■ **Action item**
Does each of these statements agree with the thread about significance maps in R? Answer yes or no for each and quote the deciding words exactly.
1. Betsa's attempt produces a raster with NA's.
2. In the corLocal suggestion, r.stack.0L[[13:24]] is the NDVI raster stack.
3. Bhavani's multiple regression model fails to execute.

■ **Supplied text**
Start of Block

Thanks for posting such a useful material. I was wondering how to get the significance values for this. I’m trying the following:

fun = function(x) { if (is.na(x[1])){ NA } else { lm(x[1:360] ~ x[361:720])$coefficients[8] }}

significance <- calc(s, fun)

plot(significance)

I'm getting a raster with NA's, however the other coefficients seem to be good. Do you know how to get a map with statistical significance?

Many thanks for this!

All the best,

Betsa

Betsa,

I was struggling with this too. Try using:

fun=function(x) { if (is.na(x[1])){ NA } else { m <- lm(x[ ] ~ x[ ]);summary(m)$coefficients[8]}}

Note the inclusion of "summary", which seems to do the job!

my problem still remain even using this modification

Hi Miles,

I am still struggling with this, I mean, this script have worked for me and I could plot the map. But I am not understanding what exactly it shows me; is this a map of p-value?

I will be very thankfull if you could help me.

Best regards,

Isis Dias

Hi Betsa,

I am also trying to get a map with statistical significance. Did you have any positive result applying a new script in your R code?

Best regards,

Isis.

If you mean p-value which you got from r.square, you may try;

r.0 <- corLocal(r.stack.0L[[1:12]], r.stack.0L[[13:24]], test=TRUE )

when;

r.stack.0L[[1:12]] = NDVI raster stack

r.stack.0L[[13:24]] = Precipitation raster stack

Finally, you will get the map of R square and p-value

I hope it could help. 🙂

Hi, Martin

This post is great. But still I am encountering a problem while executing the code. It was saying ‘Error in lm.fit(x, y, offset = offset, singular.ok = singular.ok, …) : 0 (non-NA) cases’. I think this code handles NA value issues. Can you tell me what may be the problem?

Hi Martin,

I am Bhavani , Research scholar.

The post is very informative and useful. I have executed the same procedure for my research area of interest NDVI with rainfall. Recently I am trying to do multiple regression at pixel level NDVI~ rainfall+ temperature. The model execute well. But how to pick the slopes values for two parameters. As $coefficients[2] works only for one parameter. Please kindly request you to sort the problem.

Thanking you

with regards

Bhavani

End of Block

■ **Data provided**
Start of Block

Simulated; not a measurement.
{"material": "amorphous Si₅₇Al₂₄Zr₁₀B₉ oxynitride with 16% N", "nominal_atomic_percent": {"Al": 8.89, "B": 3.33, "N": 10.07, "O": 52.88, "Si": 21.12, "Zr": 3.7}, "how_its_cells_were_made": "The learned potential PET-MAD-S 1.6 cooled 6 melts of about 99 atoms (starting temperature 3800 to 4400 K) at 100 to 120 K/ps, with its pressure corrected to DFT's, to 45% of their starting temperature, and then to 300 K in a few ps. VASP, in r²SCAN+rVV10 without spin, then relaxed each glass's atoms and volume at 0 K. Springs kept the hot anions from pairing. So fast a quench leaves more disorder than a real glass has, and the composition may really crystallise or unmix.", "caution": "Some of these results are doubtful; see the notes after them.", "cell": "Number 4 of 6. One cell's values scatter about the glass's.", "atoms_in_the_cell": {"Al": 9, "B": 3, "N": 10, "O": 53, "Si": 21, "Zr": 4}, "structure": {"method": "A learned potential's quench, last relaxed in r²SCAN+rVV10 by our DFT code.", "cubic_cell_side_angstrom": 10.906, "positions_angstrom": {"Al": [[8.52, 4.95, 10.52], [4.96, 6.56, 8.29], [5.63, 0.05, 4.7], [0.56, 5.61, 1.34], [5.47, 4.93, 0.52], [2.69, 5.46, 9.88], [8.66, 1.92, 10.13], [0.14, 2.48, 6.01], [4.89, 0.06, 9.79]], "B": [[6.09, 4.79, 6.65], [10.65, 4.8, 9.62], [6.79, 7.02, 10.09]], "N": [[5.5, 3.08, 1.0], [10.33, 4.94, 0.01], [2.35, 4.3, 8.41], [9.21, 2.58, 6.19], [10.34, 10.43, 8.55], [0.92, 4.14, 5.75], [8.05, 6.53, 9.73], [6.94, 4.63, 5.4], [7.22, 3.34, 3.18], [10.63, 4.67, 8.28]], "O": [[4.25, 1.82, 9.73], [0.48, 9.85, 3.54], [3.25, 2.05, 6.33], [9.17, 6.0, 3.31], [4.22, 0.89, 4.11], [8.06, 0.65, 9.13], [0.49, 8.9, 6.79], [1.42, 6.47, 7.05], [0.14, 1.23, 2.35], [7.8, 9.31, 1.52], [1.87, 6.04, 0.35], [6.51, 8.29, 10.43], [9.08, 8.64, 3.81], [5.02, 5.58, 6.88], [0.69, 1.21, 4.97], [1.27, 9.91, 1.07], [5.45, 5.97, 2.0], [2.44, 8.13, 5.29], [4.54, 7.44, 3.95], [2.51, 3.07, 3.89], [5.7, 6.08, 10.01], [5.25, 9.74, 5.8], [6.0, 10.85, 0.21], [7.41, 4.68, 0.99], [5.67, 8.04, 7.85], [3.42, 6.99, 9.15], [9.23, 0.59, 4.21], [5.42, 10.73, 8.18], [6.86, 1.54, 5.2], [0.72, 4.73, 2.85], [2.4, 8.08, 2.71], [2.61, 5.74, 4.21], [6.91, 7.57, 3.23], [3.39, 9.15, 7.64], [8.59, 6.33, 7.13], [6.81, 10.22, 3.7], [8.18, 8.89, 8.21], [5.21, 8.74, 1.67], [4.9, 3.25, 4.76], [0.06, 7.13, 4.86], [10.28, 7.62, 8.78], [1.8, 0.82, 9.5], [8.14, 2.06, 0.86], [6.6, 4.04, 7.68], [2.77, 2.12, 0.93], [0.01, 7.58, 2.2], [3.83, 9.61, 10.17], [10.47, 1.62, 10.21], [3.88, 4.35, 10.66], [0.7, 1.93, 7.65], [8.42, 3.54, 9.42], [8.38, 10.85, 6.59], [1.48, 8.8, 9.35]], "Si": [[0.22, 8.92, 8.39], [6.49, 3.11, 4.67], [8.73, 7.35, 8.39], [5.0, 9.42, 7.32], [1.14, 4.89, 7.29], [1.08, 8.93, 2.33], [8.64, 10.44, 8.14], [8.51, 1.18, 5.57], [4.09, 2.74, 0.22], [6.38, 9.39, 0.69], [0.29, 0.93, 8.87], [5.37, 7.48, 2.61], [3.06, 8.66, 9.14], [1.09, 7.65, 6.01], [7.08, 3.02, 1.53], [1.62, 4.43, 4.17], [3.63, 2.25, 4.74], [10.82, 0.49, 3.79], [7.69, 9.07, 3.12], [10.02, 7.34, 3.6], [2.95, 7.3, 4.04]], "Zr": [[7.33, 5.41, 3.44], [8.57, 4.26, 7.34], [1.17, 0.96, 0.73], [2.8, 2.33, 8.18]]}}, "density": {"method": "The volume that VASP's r²SCAN+rVV10 gave after the learned potential's quench.", "known_error": "It was 4% from the measured density (root mean square) in 45 oxide glasses and dense films.", "g_per_cm3": 2.84}, "thermal_conductivity": {"method": "Calculated by the harmonic theory of Allen and Feldman, in r²SCAN+rVV10 without spin, by our plane-wave PAW DFT code. That relaxed the cell's atoms again at its volume, to 0.003 eV/Å, and found its force constants by perturbation theory, at 500 eV and Γ. They were interpolated to 4×4×4 wavevectors, with the long-ranged forces of the Born charges. A mode's diffusivity sums its couplings to the others by the heat flux, and we gave that sum's delta function a Gaussian's standard deviation of 1.5 meV, which is four spacings of the lower half of the modes. The modes have Bose–Einstein statistics, and the structure is frozen at every temperature. Anharmonicity, the long free paths of sound waves, any electrons' heat and a film's interfaces are left out.", "known_error": "It usually reads low, and it failed its check on films. For about 55 bulk oxide glasses at room temperature, it gave a median 0.8 of the measured value, and 0.65 to 1.1 for eight in ten. About a quarter of those were measured as diffusivities, which we multiplied by our own heat capacities. For 19 oxide and nitride films the median was 0.8 too, but that range was 0.5 to 1.6, and it predicted the changes between one laboratory's films no better than assuming none. In–Zn and In–Ga–Zn oxides read 0.45 to 0.75, and no oxide of Hf or Zr could be checked. Other temperatures are nearly unchecked, and the cold values can be much lower still, as Si₃N₄'s was at 100 K.", "at_300_k_w_per_m_k": 0.854, "along_x_y_and_z_at_300_k_w_per_m_k": [0.805, 0.88, 0.876], "by_temperature_w_per_m_k": {"100 K": 0.41, "150 K": 0.579, "200 K": 0.699, "250 K": 0.787, "300 K": 0.854, "400 K": 0.945, "500 K": 1.0, "600 K": 1.04}}, "dielectric_response": {"method": "Perturbation theory in r²SCAN+rVV10 by our DFT code, on a shifted 2×2×2 mesh, with the ions' part from the harmonic modes at Γ. One soft mode can dominate that part in a cell.", "known_error": "These weren't themselves checked against measurements. In 356 oxide cells both constants were a median 2% above those of a method in VASP, whose static constant erred by about 25% against measured oxides. That one was 1.6 to 1.8 times too high for five of nine films with much La or Zr, and only 0.4 to 0.6 of the four highest measured constants, those of Nb₂O₅, SrTa₂O₆, LaLuO₃ and a bismuth borate.", "electronic_dielectric_constant": 2.81, "static_dielectric_constant": 6.28, "mean_born_charges_e": {"Al": 2.72, "B": 1.93, "N": -2.14, "O": -1.78, "Si": 3.28, "Zr": 4.16}}, "notes_on_the_results": {"caution": ["In this cell, as last relaxed in r²SCAN+rVV10 by our DFT code, boron has only two neighbours within 2 Å at 1 of 3 sites. The learned potential's fast quench often leaves such atoms, which a real glass needn't have. In r²SCAN+rVV10, cells with them typically have a harmonic mode at 1,800 to 2,100 cm⁻¹, which cells without them lack."]}, "run_times": ["r²SCAN+rVV10 relaxation, perturbation theory with a field and Allen–Feldman sums in our DFT code (100 atoms): 471 s on 16 vCPUs (AMD EPYC)."]}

End of Block

■ **Task answer**
1. Yes: "I'm getting a raster with NA's"
2. No: "r.stack.0L[[13:24]] = Precipitation raster stack"
3. No: "The model execute well."